▶ [Problem to work on]:
Scan the entries and tally the lines that include the string "speed". Reply with the figure alone.

+++

DFT results

compound; space group; system; functional; remark; result; experiment
MgHgZn2Se4; P-4m2; -4.5% biaxial strain in the (001) plane, other dimensions held; r2SCAN; -; calculated band gap 1.4 eV; -
AgBSe₂; #12; -; r2SCAN; -; energy of formation -0.1 eV/atom; -
BiGaO3; Pcca; +2.4% uniaxial strain along [001]; r2SCAN+D4; without LO-TO splitting; top optical phonon 743 cm-1; -
AlKO₄Sn; #82; -; r2SCAN; -; calculated band gap 3.7 eV; -
CoRh₇; #225; -; HISS; not the ground state; lowest optical phonon at the zone centre (negative if imaginary) 129.2 cm⁻¹; -
AlCuNiTa; #216; -; EAM (force field); without LO-TO splitting; top optical phonon 260 cm-1; -
AsLa₄PSb₂; #10; -0.5% strain applied along the [001] axis; r2SCAN; -; "lattice constant a 7.764 Å; lattice constant b 4.480 Å; lattice constant c 7.770 Å; density 5.892 g/cm³; mean distance to the nearest neighbour 3.128 Å; shortest distance from As to its first shell of neighbours 3.109 Å"; -
Ga₃Ge; #225; -; HSE03; -; volume 19 Å³/atom; -
Cd₂CuInS₄; #121; -; r2SCAN; -; hole mass (harmonic mean over directions) 0.393 m_e; -
BeZnSnPbBi4; I-4; -; HSE06; -; volume 33 Å³/atom; -
Ta4Pt; C2/m; -; SG4; -; energy of formation -0.2 eV/atom; -
Cu₂GaTi; #216; -; SevenNet-0 (machine-learned potential); -; bulk modulus 133 GPa; -
Cl₂PtS₂; #12; -; LAK; doubtful; mean electron mass 0.44 m_e; -
sodium hydrogen selenide (NaHSe); #11; -; LDA; -; "lowest optical phonon at the zone centre (negative if imaginary) 48.70 cm⁻¹; mean electronic relative permittivity 4.353; long-wavelength refractive index (mean over directions) 2.086"; -
BiI₆In₂Rb; #146; -; HSE06; -; energy of formation -0.8 eV/atom; -
antifluorite lithium telluride; -; (001) plane strained biaxially by -1.5%; PBEsol+D3(BJ); without LO-TO splitting; top optical phonon 348 cm-1; -
Be₂STe₃Zn₂; #25; -; GLLB-SC; doubtful; mean electron mass 0.32 m_e; -
Cl₆CsPb₂Rb; #31; -; DSH; -; calculated smallest direct gap 5.679 eV; -
CoS₄Sb; #12; -; r2SCAN+rVV10; -; mean distance from the Sb site to its 6 nearest neighbours 2.510 Å; -
SnTiZr; #129; -; r2SCAN; -; "lattice constant a 4.027 Å; lattice constant c 7.754 Å; density 6.808 g/cm³; mean distance to the nearest neighbour 2.881 Å"; -
La₃SrZn₂; #123; -; revTPSS; doubtful: it includes the strain energy of another functional's geometry; energy of formation -0.1 eV/atom; -
V2NbCN2; Imm2; -; PBEsol; -; volume 10 Å³/atom; -
Cu₄S₆SiSn; #8; -; B1WC; doubtful: it includes the strain energy of another functional's geometry; energy of mixing from Cu2SiS3 and Cu2SnS3 in the Cmc21 structure 5.396 meV/atom; -
Cs₂HgI; #63; -; PBEsol; -; bulk modulus 7 GPa; -
BiCa₂Cs₂Sb; #99; -; SevenNet-0 (machine-learned potential); doubtful: it relaxed to a cell whose proportions differ from the given one's by over 8%; "elastic constant C44 9.85 GPa; Poisson's ratio (Hill average) 0.301; longitudinal speed of sound in a polycrystal 2.773 km/s; transverse speed of sound in a polycrystal 1.479 km/s; elastic Debye temperature 137.5 K"; -
GeHfO₈Sn₂; #47; -; PBEsol; -; "transverse speed of sound in a polycrystal 3.604 km/s; elastic Debye temperature 528.6 K"; -
SnZnZr₄; #97; -; PBEsol; -; "resistivity times mean free path, ρλ (in the basal plane) 21.16 10⁻¹⁶ Ω m²; resistivity times mean free path, ρλ (along c) 10.35 10⁻¹⁶ Ω m²; Poisson's ratio (Hill average) 0.303; longitudinal speed of sound in a polycrystal 4.947 km/s; transverse speed of sound in a polycrystal 2.631 km/s; elastic Debye temperature 317.8 K"; -
CoSi₂WZr; #119; (110) plane strained biaxially by +1.5%; HSE06; "doubtful; without LO-TO splitting"; top optical phonon 486 cm-1; -
Ta2Mn2IrRh3; Fmmm; -; PBEsol; -; volume 14 Å³/atom; -
zirconium titanate (ZrTiO₄); #119; -; r2SCANh+SOC; -; calculated smallest direct gap 3.771 eV; ZrTiO4 (alloy, Pbcn): band gap 3.65 eV (diffuse reflectance at room temperature)
CaNPtSi; #129; -; HSE06; -; lowest optical phonon at the zone centre (negative if imaginary) 78.73 cm⁻¹; -
scandium(III) sulfide (Sc₂S₃); #70; -; DD-r2SCANH; -; calculated smallest direct gap 2.269 eV; band gap 2.8 eV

PBEsol predicts that the (100) surface of Sn5As4P [I4/mmm] (4.0 Å film) has an E_surf of 0.5 J/m².

HSE06 predicts that Au4Si (001) [C222_1, No. 20] (7.8 Å slab) (remark: doubtful: it includes the strain energy of another functional's geometry) has an E_surf of 0.9 J/m².

r2SCAN predicts that a Ni(V) center in MgVO3 [Cmcm, No. 63] (1 in every 6 substituted) has a net spin magnetisation per cell of 7 μ_B and a max. atomic spin moment m_s of 1.856 μ_B.

PBEsol gives Cd2ZnSe3 (11-20) [P3m1, No. 156] (8.4 Å slab) an E_surf of 0.3 J/m².

LDA predicts that TiCoGa2 [Cmcm] has an electronic density of states near the Fermi level (within about 0.2 eV) of 0.562 states/eV per atom.

PBEsol predicts that Mg substituting for Bi (site 1 of 2) in BiTaO4 [P-1] (1 in 4) has a net spin magnetisation per cell of 0.992 μ_B and a max. atomic spin moment m_s of 0.179 μ_B.

r2SCAN gives the (11-20) surface of VWTaC3 [P3m1] (9.2 Å film) an E_surf of 2.8 J/m².

HSE06 predicts that SrCu3 (11-20) [R-3m, No. 166] (4.2 Å slab) (remark: doubtful: it includes the strain energy of another functional's geometry) has an E_surf of 0.8 J/m².

r2SCAN predicts that a Sn(As) center in La5In2As [I4/mcm, No. 140] (1 in every 4 substituted) has a cell length a of 8.813 Å, a lattice parameter c of 12.88 Å, a doped-site bond distance d_avg, averaged over the 10 nearest neighbours of 3.483 Å and a volumetric strain based on volume per atom of 1.511 %.

HSE06 gives BaCuO2 (barium cuprate) [P4/mmm, No. 123] an electronic density of states near the Fermi level (within about 0.4 eV) of 0.151 states/eV per atom, a G_H of 59.84 GPa, an E_Hill of 151.5 GPa, an elastic stiffness constant C11 of 197.0 GPa, an elastic stiffness constant C12 of 99.66 GPa and an elastic stiffness constant C13 of 52.84 GPa.

r2SCAN gives La3Zn8GaIn3 [P1] (close pair) a shortest Ga···Ga pair distance d_min of 2.641 Å.

HSE06 gives TiWSi [Pnma] an electronic density of states near the Fermi level (within about 0.4 eV) of 0.344 states/eV per atom.

r2SCAN+D3(BJ) predicts that a nanosheet of WMo3ReS10 [Cm, No. 8] (2 layers thick) has a cleavage energy E_cl of 0.5 J/m².

PET-OMAD-S (machine-learned potential) gives a P(Se) center (site 4 of 6) in Pt5Se6Te4 [P3m1, No. 156] (1 in every 18 substituted) (remark: doubtful: it includes the strain energy of another functional's geometry) a substitution energy of 0.1 eV.

PBEsol gives a sheet of ZrTi3Te8 a workfunction of 4.9 eV.

HSE06 predicts that a Si(P) center in In3GaPSb3 [R3m, No. 160] (1 in every 4 substituted) (remark: doubtful: it includes the strain energy of another functional's geometry) has a substitution energy of 1.3 eV.

MACE-MPA-0 (machine-learned potential) gives the (110) surface of Ca3Mg4La [P4/mmm] (8.3 Å film) an E_surf of 0.6 J/m².

SevenNet-l3i5 (machine-learned potential) predicts that K2CuCoH6 [P-3m1, No. 164] has a G_H of 14.29 GPa, an E_Hill of 36.06 GPa, an elastic stiffness constant C11 of 38.72 GPa, an elastic stiffness constant C12 of 12.02 GPa, an elastic stiffness constant C13 of 7.84 GPa and an elastic stiffness constant C33 of 115.7 GPa.

r2SCAN predicts that a Ti(Sr) center in SrCu2O3 [Cmmm, No. 65] (1 in every 6 substituted) has a spin polarization near the Fermi level of -37.69 % and a max. atomic spin moment m_s of 0.576 μ_B.

LDA predicts that Ti3Ni (001) [Cmcm, No. 63] (6.1 Å slab) (remark: doubtful: it includes the strain energy of another functional's geometry) has an E_surf of 2.4 J/m².

PBEsol predicts that Cr2ZrS4 [C2/m, No. 12] has an average volume per atom of 17 Å3/atom.

DD-RSH-CAM predicts that Se [P212121] has a calculated largest energy gap near the Fermi level of 2.621 eV and a calculated E_gap (HOMO-LUMO) of 2.621 eV. As measured, Se (hexagonal tellurium structure) has a band gap of 1.8 eV (298 K).

r2SCAN gives CaLaPt4 [F-43m] an electronic density of states near the Fermi level (within about 0.4 eV) of 0.565 states/eV per atom.

PBEsol predicts that Zr8CrFe2Pt [C222] has a ρ of 8.063 g cm⁻³, an average nearest-neighbor distance of 2.688 Å, a cell length a of 5.592 Å, a b of 8.997 Å, a lattice parameter c of 8.912 Å and an average bond length from Fe to its 10 closest atoms of 2.733 Å.

r2SCAN+SOC gives an Y(V) center in D022 vanadium trialuminide [I4/mmm, No. 139] (1 in every 9 substituted) an electronic density of states near the Fermi level (within about 0.4 eV) of 0.287 states/eV per atom.

MACE-MPA-0+D3(BJ) (machine-learned potential) predicts that Sc4In3N7 [R3, No. 146] has a G_H of 120.2 GPa, an E_Hill of 298.0 GPa, an elastic stiffness constant C11 of 362.4 GPa, an elastic stiffness constant C12 of 113.0 GPa, an elastic stiffness constant C13 of 102.7 GPa and an elastic stiffness constant C33 of 354.3 GPa.

TM gives a Bi(Sb) center in Ti6InSb2 [P-62m, No. 189] (x_Bi = 16.7%) an electronic density of states near the Fermi level (within about 0.4 eV) of 0.798 states/eV per atom.

SevenNet-l3i5+D3(BJ) (machine-learned potential) predicts that the (100) surface of Rb2NaZrOF5 [I4mm] (9.2 Å film) has an E_surf of 0.5 J/m².

HSEsol gives a nanosheet of Hf2TaSe6 [R-3, No. 148] (2 layers thick) a workfunction of 5.0 eV.

HSE06 gives a Bi(Ca) center in CaSnO3 (calcium metastannate) [Pnma, No. 62] (1 in every 8 substituted) a calculated largest energy gap near the Fermi level of 3.151 eV and a calculated E_gap (HOMO-LUMO) of 0.000 eV. As measured, undoped CaSnO3 (Pnma) has a band gap of 4.6 eV (powder, diffuse reflectance).

MS0 predicts that an O(i)⁰ center in Ca2ScPt4Si3 [C222, No. 21] (30-site supercell, all Δμ = 0 relative to the elemental phases) (remark: doubtful: it includes the strain energy of another functional's geometry) has an E_f of -3.1 eV.

AM05 predicts that an Ir(W) center in WO3 (tungstia) [P-42_1m, No. 113] (1 in every 8 substituted) (remark: doubtful: it includes the strain energy of another functional's geometry) has a substitution energy of 7.4 eV.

PET-OMat-S (machine-learned potential) run on magnesium cadmium mercury telluride MgCdHgTe3 (P3m1) (remark: without LO-TO splitting) finished: highest zone-center phonon = 244 cm-1
r²SCAN run on Sc-Ru-Li-Ag compound Sc6Ru2Li3Ag (I4mm) finished: density = 4.267 g/cm³, mean distance to the nearest neighbour = 2.865 Å, lattice constant a = 4.621 Å, lattice constant c = 21.89 Å, mean distance from Ag to its 14 nearest neighbours = 3.147 Å, mean distance from Li to its 14 nearest neighbours = 3.223 Å
LDA run on B7P2As3Sb2 (R3m) finished: electron effective mass = 0.32 m_e
optB86b-vdW run on PS2Y3 (P-3m1) finished: calculated band gap = 0.00 eV
SevenNet-l3i5+D3(BJ) (machine-learned potential) run on FIrS (P3m1), external pressure of 4 GPa finished: lowest optical phonon at the zone centre (negative if imaginary) = 180.7 cm⁻¹
r²SCAN run on tetragonal AGS, -1.5% (110) biaxial strain (remark: without LO-TO splitting) finished: highest zone-center phonon = 370 cm-1 [measured: unstrained AgGaS2 (I-42d): highest zone-centre phonon = 368.3 cm⁻¹ (E(TO) mode)]
OFR2 run on rubidium cesium magnesium chloride RbCsMgCl4 (I4mm) (remark: doubtful) finished: hole mass (harmonic mean over directions) = 2.724 m_e
LDA run on L12 MnPd3 (Pm-3m) (remark: doubtful: it includes the strain energy of another functional's geometry) finished: formation energy = -0.07 eV/atom
r2SCAN+SOC run on cesium zinc tin telluride Cs2ZnSnTe4 (I-42m) finished: volume = 39.2 Å³/atom
LDA run on body-centered cubic molybdenum, -0.5% uniaxial strain parallel to [110] finished: density of states within about 0.2 eV of the Fermi level = 0.625 states/eV per atom, mean Fermi velocity = 8.148 10⁵ m/s, Drude plasma energy (mean over directions) = 9.103 eV, resistivity times mean free path, ρλ (mean over directions) = 5.638 10⁻¹⁶ Ω m², energy relative to the unstrained cell = 0.429 meV/atom, uniaxial stress, positive in tension = -1.583 GPa [measured: Mo (Im-3m): product of resistivity and mean free path = 7.7 10⁻¹⁶ Ω m² (film, 295 K, by Fuchs' model, Fuchs-Sondheimer fit of resistivity against thickness); unstrained Mo (Im-3m): plasma energy = 5.78 eV (from infrared Drude fit, optical)]
r²SCAN run on HgS3TeZn3 (Cm) finished: formation energy = -0.67 eV/atom
HISS+SOC run on gold tin antimonide AuSnSb (F-43m) (remark: without LO-TO splitting) finished: highest zone-center phonon = 93 cm-1
HSE06 run on CNNbTa (R3m) finished: volume = 10.9 Å³/atom
GAM run on TaTiC2 (Pmmn) (remark: doubtful: it includes the strain energy of another functional's geometry) finished: formation energy = -0.20 eV/atom
WC run on zircon-type bismuth orthovanadate (remark: doubtful: it includes the strain energy of another functional's geometry) finished: formation energy = -2.00 eV/atom
WC run on Hf2N2O (I4/mmm) finished: calculated band gap = 1.88 eV
r2SCAN+rVV10 run on Sn2WMoSe8 (P3m1), on the lattice of Sn2WMoS8 (remark: without LO-TO splitting) finished: highest zone-center phonon = 348 cm-1
WC run on beryllium zinc cadmium sulfide Be2ZnCdS4 (Pc) (remark: doubtful: it includes the strain energy of another functional's geometry) finished: formation energy = -0.90 eV/atom
OFR2 run on Pd-Mg-In compound Pd3Mg2In (P-3m1) finished: formation energy = -0.67 eV/atom
LDA run on As2Ga2STe5 (R3m) finished: density of states within about 0.2 eV of the Fermi level = 0.281 states/eV per atom
HSEsol run on cesium tin mercury chloride Cs2SnHgCl6 (R-3), at the lattice parameters of Cs2SnHgBr6 finished: calculated band gap = 1.53 eV
rev-vdW-DF2 run on lithium oxide LiO8 (Cm) finished: density of states within about 0.2 eV of the Fermi level = 0.308 states/eV per atom
PBEsol run on Hf2OSi (P63/mmc), +1% (0001) biaxial strain finished: density of states within about 0.2 eV of the Fermi level = 0.301 states/eV per atom, energy relative to the unstrained cell = 1.863 meV/atom, mean in-plane stress, positive in tension = 1.966 GPa
PBEsol run on silver thallium sulfide AgTlS (Pnma) (remark: without LO-TO splitting) finished: highest zone-center phonon = 277 cm-1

{"compound": "CaPd3B", "space_group": "Pm-3m", "method": "PET-OMat-S (machine-learned potential)", "compression modulus [GPa]": 117}
{"compound": "Ti2RuNi2Al5", "space_group": "P4/mmm", "method": "PET-OMat-S (machine-learned potential)", "compression modulus [GPa]": 136}
{"compound": "NpS (neptunium sulfide)", "space_group": "Fm-3m", "method": "DFT (LDA)", "compression modulus [GPa]": 119}
{"compound": "Ag3AuIn8 intermetallic", "space_group": "Ibam", "method": "PET-MAD-S 1.6 (machine-learned potential)", "compression modulus [GPa]": 55}
{"compound": "Zr5N4 (zirconium nitride)", "space_group": "I4/m", "method": "MACE-MPA-0 (machine-learned potential)", "compression modulus [GPa]": 197}
{"compound": "MgTi3Ru4 intermetallic", "space_group": "R-3m", "system": "on the lattice of MgTi3Fe4", "method": "DFT (r2SCAN)", "compression modulus [GPa]": 217}
{"compound": "Ca3Cu2Hg2P4 (calcium copper mercury phosphide)", "space_group": "P-3m1", "method": "PET-OMAD-S (machine-learned potential)", "compression modulus [GPa]": 65}
{"compound": "TiCu3 intermetallic", "space_group": "Pm-3m", "method": "DFT (r2SCAN)", "compression modulus [GPa]": 139}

Simulation summary

DFT (PBEsol) predicts that AuCoAs (P-62m, #189) has a D(E) averaged from about 0.2 eV below to about 0.2 eV above E_F of 0.988 states/eV per atom, a spin polarization around the Fermi energy of -58.41 % and a largest on-site spin moment of 0.889 μB.
AM05 gives Ga2ScN3 (P6_3mc, #186) a calculated lowest direct band-gap energy E_dir of 2.129 eV.
rev-vdW-DF2 gives TlAl2CSb (P4mm) a formation energy from the elements of 0.29 eV atom⁻¹.
PBE+U predicts that RbNi3Al8O17 (R3m) has a V/N of 11.3 Å³ per atom.
DFT (PBEsol) predicts that ordered Ba0.5Sr0.5ZrO3 (Amm2, #38) has a distance from O to its farthest first-shell neighbor of 2.106 angstrom.
DFT (PBEsol) predicts that zinc-blende ZnSe (+3.6% biaxial strain in (001), no Poisson relaxation) has a hole effective mass m_h* harmonically averaged over directions of 0.191 m₀, a strain energy of 22.75 meV per atom and a mean in-plane stress (negative in compression) of 4.354 GPa. In the lab, unstrained ZnSe (zincblende, F-43m) shows a hole mass of 0.6 m_e (300 K).
rigid-ion Morse (force field) predicts that ordered Sn0.5Ge0.25Si0.25O2 (R3m, #160) has a V/N of 23.6 Å³ per atom.
r2SCAN meta-GGA predicts that SrAl2TiO6 (P4/mmm, #123) (using the SrAl2PbO6 cell parameters) has a calculated bandgap energy of 0.49 eV.
DFT (PBEsol) gives fluorite-type nickel disilicide a V/N of 13.1 Å³ per atom. When it is measured, the volume is 13.17 Å³/atom (diffraction).
MACE-MPA-0 (machine-learned potential) predicts that LiCaMg2 (P4/mmm) (+3.6% biaxial strain in the (001) plane, other dimensions held) has a lowest zone-centre optic mode frequency (negative when imaginary) of 127.3 cm-1.
DFT (PBEsol) gives a two-dimensional crystal of NbSSe (isotropic in-plane strain of +1.5%) (remark: doubtful) a work function φ of 5.75 eV.
r2SCAN meta-GGA gives AuPdZn2 (Fm-3m, #225) a V/N of 14.7 Å³ per atom.
vdW-DF2 predicts that Sr2TiFeO6 (Fm-3m, #225) (uniaxial strain ε = +3% along [110]) (remark: doubtful) has a magnetic moment per atom of 0.40 Bohr magnetons per atom.
r²SCAN+rVV10 gives ordered LiTa0.5Nb0.5O3 (R3, #146) (remark: doubtful: it includes the strain energy of another functional's geometry) a formation energy from the elements of -2.95 eV atom⁻¹.
DFT (PBEsol) predicts that Fe2CoPdNi4 (Pmmm, #47) (uniaxial strain ε = -0.75% along [010]) has a magnetic moment per atom of 1.29 Bohr magnetons per atom.
AM05 gives Li3N (lithium nitride) (P6/mmm, #191) ((0001) biaxial strain, ε = +0.5%) a V/N of 11.5 Å³ per atom. In experiments on unstrained Li3N (P6/mmm), the volume is 11.36 Å³/atom (diffraction).
PET-OMAD-S (machine-learned potential) predicts that WRu3O8 (C2/m, #12) ((010) biaxial strain, ε = -3%) has a strain energy of 12.00 meV per atom and a mean in-plane stress (negative in compression) of -0.458 GPa.
RPBE predicts that NaCl-type gallium phosphide has a bulk modulus of 86 GPa. In experiments on GaP (cubic, F-43m), the bulk modulus is 89 GPa.
DFT (PBEsol) predicts that Sn2WReS8 (Pmm2) (remark: doubtful: the cells may differ in a second way, such as a distortion that only some of them made, so their differences needn't come from the stated change) has a crystallographic density D_x of 5.998 g/cm³, a mean NN distance of 2.316 angstrom, an a-axis lattice constant of 3.157 angstrom, a unit-cell edge length b of 9.454 angstrom, a cell length c of 8.015 angstrom and an average distance from the Re site to its 6 nearest neighbors of 2.361 angstrom.
SevenNet-l3i5 (machine-learned potential) predicts that HfZr2O6 (P-3m1) has a V/N of 11.2 Å³ per atom.
SCAN predicts that Sn3Si3CGe5 (P3m1, #156) (remark: doubtful: it includes the strain energy of another functional's geometry) has a formation energy from the elements of 0.29 eV atom⁻¹.
DFT (PBEsol) predicts that PtNi3Ge4 (Cmmm, #65) (under 4 GPa) has a D(E) averaged from about 0.2 eV below to about 0.2 eV above E_F of 0.471 states/eV per atom.
PW91 gives TiWAl6 (P4/mmm, #123) ((001) biaxial strain, ε = -2.4%) a calculated bandgap energy of 0.00 eV.
DFT-LDA gives 1T-TaSe2 (P-3m1) (-1.5% biaxial strain in the (0001) plane) a D(E) averaged from about 0.2 eV below to about 0.2 eV above E_F of 0.446 states/eV per atom, a Fermi-surface average of v_F of 6.452 10⁵ m/s, a strain energy of 5.449 meV per atom and a mean in-plane stress (negative in compression) of -2.850 GPa.
PW91 gives LaYO3 (lanthanum yttrium oxide) (P3m1, #156) a conduction-band effective mass of 1.06 m₀.
MACE-MPA-0 (machine-learned potential) predicts that rock-salt ZrN (Fm-3m) has a bulk modulus of 250 GPa. Measurements on it find a bulk modulus of 248 GPa.
MACE-MPA-0 (machine-learned potential) gives Fe2MnNi (P2/m, #10) (remark: not the ground state; without LO-TO splitting) a highest optical phonon frequency at Γ of 256 cm-1.
DFT (PBE) predicts that InGa2P3 (Cmc2_1, #36) (uniaxial strain ε = +1% along [100]) has a calculated bandgap energy of 1.04 eV.
DFT-LDA gives wurtzite indium nitride a V/N of 15.1 Å³ per atom. In experiments on it, the volume is 15.39 Å³/atom (diffraction).
PET-OMAD-S (machine-learned potential) gives Nb2TiRe (P2/m, #10) ((001) biaxial strain, ε = -2.4%) a lowest zone-centre optic mode frequency (negative when imaginary) of 143.9 cm-1.
DFT (PBE) predicts that CoPd2Ni3 (Amm2) has an a-axis lattice constant of 3.752 angstrom, a unit-cell edge length b of 3.748 angstrom, a cell length c of 10.66 angstrom, a crystallographic density D_x of 9.920 g/cm³, a mean NN distance of 2.507 angstrom and a shortest Pd–neighbor distance in the first coordination shell of 2.641 angstrom.
PET-OMat-S (machine-learned potential) gives IrCuAl2 (P4/mmm, #123) a stiffness matrix element C44 of 99.67 GPa.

+++

▶ [Response to the exercise]:
3